Facebook, with some 900 million users, raised the target IPO price range on Tuesday to between $34 and $38 per share, from between $28 and $35. More than half of the proceeds of the offering will go to existing shareholders, including early backers such as Accel Partners and Russia's DST Global.
Facebook could raise north of $18.4 billion if a greenshoe option for underwriters is exercised, making the IPO the second-largest in U.S. history, after that of Visa Inc.
Some investors expected Facebook to price the offering at $40 per share. However, the Nasdaq Composite Index fell by more than 2 percent on Thursday, quelling such speculation.
"It probably would have gone at $40 if the market was not horrible," said Scott Sweet of research firm IPO Boutique. "I expect it to open at a nice premium, but I don't expect a LinkedIn-type performance because of the sheer size of this IPO. They have to move a lot of stock and there will be a lot of selling."
Shares of professional networking company LinkedIn Corp doubled on their first day of trading.
Lee Simmons, industry specialist at Dun & Bradstreet, forecast a 10 percent to 20 percent gain for Facebook on Friday.
"You've got a large offering at an increased price, so a huge pop may be difficult to achieve," Simmons said. "When you're talking about doubling or a pop the size of LinkedIn, it's more difficult to achieve because Facebook is just offering more shares ... The others were smaller floats, under 10 percent, so you had this artificial feeding frenzy."
On Wednesday, Facebook increased the size of the IPO by almost 25 percent to 421 million shares, a 15 percent float. The greenshoe, if exercised as expected, would expand the float to 18 percent.
Another social media company, Zynga Inc, an online games developer that makes lots of games for Facebook users, fizzled in its debut and ended down 5 percent on its first day of trading. No one Reuters spoke with said Facebook's stock would fall on Friday.
Facebook will celebrate its Wall Street debut with an all-night "hackathon" at its Menlo Park, California, headquarters starting on Thursday evening, a company tradition in which computer programmers work on side projects that sometimes turn into mainstream offerings.
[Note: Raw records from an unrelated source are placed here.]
DFT results

With the study of a defect (r2SCAN, against HSE06's band edges), we obtain for a Cl interstitial defect in RaSi5PN9 in Pmn2_1 a defect's formation energy in mid-gap, under the growth that favours it of 5.40 eV and a mid-gap cost of interstitial Cl from its element of 2.27 eV.

With the study of a defect (r2SCAN, against HSE06's band edges, with one trapped carrier's self-interaction removed), we obtain for a Mg-on-Ga substitution in Zn3Ga4Ge3N10 in P1 a defect's formation energy in mid-gap, under the growth that favours it of 1.13 eV.

Calculations on C on N's site in MoSi2N4 in R3m with the study of a defect (r2SCAN+rVV10, against HSE06's band edges) yield a defect's formation energy in mid-gap, under the growth that favours it of 1.72 eV.

Calculations on a N-on-O substitution in Sr2WO5 in P2_1/c with the study of a defect (r2SCAN, against HSE06's band edges, with one trapped carrier's self-interaction removed) yield a defect's formation energy in mid-gap, under the growth that favours it of 0.67 eV.

Calculations on a H interstitial defect in In6AsP5 in P3m1 with the study of a defect (r2SCAN+rVV10, against HSE06's band edges) yield a defect's formation energy in mid-gap, under the growth that favours it of 1.70 eV.

With the study of a defect (r2SCAN, against HSE06's band edges), we obtain for a H interstitial defect in Mg2Se3S in R-3 a defect's formation energy in mid-gap, under the growth that favours it of 1.22 eV.

Calculations on interstitial H in Au3TaTe4 in P-43m with the study of a defect (r2SCAN+rVV10, against HSE06's band edges) yield a defect's formation energy in mid-gap, under the growth that favours it of 1.10 eV.

Calculations on a Na-on-Hg substitution in mercury(II) iodide in Ibam with the study of a defect (r2SCAN+rVV10, against HSE06's band edges) yield a defect's formation energy in mid-gap, under the growth that favours it of 0.65 eV.

With the study of a defect (r2SCAN, against HSE06's band edges), we obtain for a Sb-on-Te substitution in Mg3ZnTe4 in Pmn2_1 a defect's formation energy in mid-gap, under the growth that favours it of 0.86 eV.

Calculations on a H interstitial defect in Cu3Be2B3Te8 in P-4 with the study of a defect (r2SCAN+rVV10, against HSE06's band edges) yield a defect's formation energy in mid-gap, under the growth that favours it of 1.03 eV.

With the study of a defect (r2SCAN+rVV10, against HSE06's band edges), we obtain for a H interstitial defect in gallium monochloride in Cmcm a defect's formation energy in mid-gap, under the growth that favours it of 0.92 eV.

Calculations on a Sb-on-Te substitution in Si4Te5Se3 in I-4 with the study of a defect (r2SCAN, against HSE06's band edges) yield a defect's formation energy in mid-gap, under the growth that favours it of 1.48 eV.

Computed values

formula, space group, theory, ΔHf [eV atom⁻¹]
Ga2CrHf6, P-62m, r²SCAN, -0.24
PbAu5K3, Imma, r²SCAN, -0.36
ZnPd3La2Ge4, P-4m2, r²SCAN, -0.82
Mg4PtZn, F-43m, r²SCAN, -0.42
HfSe, P63/mmc, r²SCAN, -1.20
NiCa4, Ibam, r²SCAN, 0.02
Au2Pd3Ti, Cmmm, r²SCAN, -0.46
cubic Laves phase Al2Ho, -, r²SCAN, -0.59
AuPt2Ir, R-3m, r²SCAN, 0.08
PtMg3Y3Si2, P-62m, r²SCAN, -0.83
La5Sn3, I4/mcm, r²SCAN, -0.83
Cu3Nb4, P6/mmm, r²SCAN, 0.01
SrCaCu2, Amm2, r²SCAN, -0.06
Pt2Co, Cmcm, r²SCAN, -0.12
Nb2TiTe2Se4, Cm, r2SCAN+rVV10, -0.88
GeVO(PO4), P-1, r2SCAN+U, -2.25
Nb4GeC3, P63/mmc, r²SCAN, -0.61
Zn2RbCs3Cl8, P-3m1, r2SCAN+rVV10, -1.98
Sc2RuAl3, P63/mmc, r²SCAN, -0.70
UPd2Na2S4, C2/m, r²SCAN, -1.17
ThZrGe2O8, I-4m2, r²SCAN, -2.85
PrLiGe2, Pnma, r²SCAN, -0.75
HoPaN2Se, I4mm, r²SCAN, -2.06
CrCoKSe3, P21/m, r²SCAN, -0.85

Despite the high expectations, Facebook faces challenges maintaining its growth momentum.
Some investors worry the company has not yet figured out a way to make money from the growing number of users who access Facebook on mobile devices such as tablets and smartphones. Meanwhile, revenue growth from Facebook's online advertising business, which accounts for the bulk of its revenue, has slowed in recent months.
Would-be investors have been warned by some financial advisers against jumping into Facebook right away, but the well-known brand could still attract enough interest to exceed the 458 million shares traded the day General Motors went public after emerging from bankruptcy in 2010.
One UBS adviser initially received calls from 12 clients clamoring to buy shares of Facebook, but over the past couple of weeks, two have changed their minds.
"A lot of people are thrown off by the recent negative stories in the press," the adviser said, speaking on condition of anonymity. "One guy was worried about General Motors stopping its advertising on Facebook."
GM said on Tuesday it would stop placing ads on Facebook, raising questions about whether the display ads on the site are as effective in reaching consumers as traditional media.
Overall, financial advisers are struggling to manage clients' expectations about what the stock will do and in some cases, if they will be able to get any stock for them.
"People want to just own it because they think it's the next Google and they missed out on that," said a financial adviser from Wells Fargo Advisors, the brokerage division of Wells Fargo & Co, which is part of the syndicate underwriting the deal.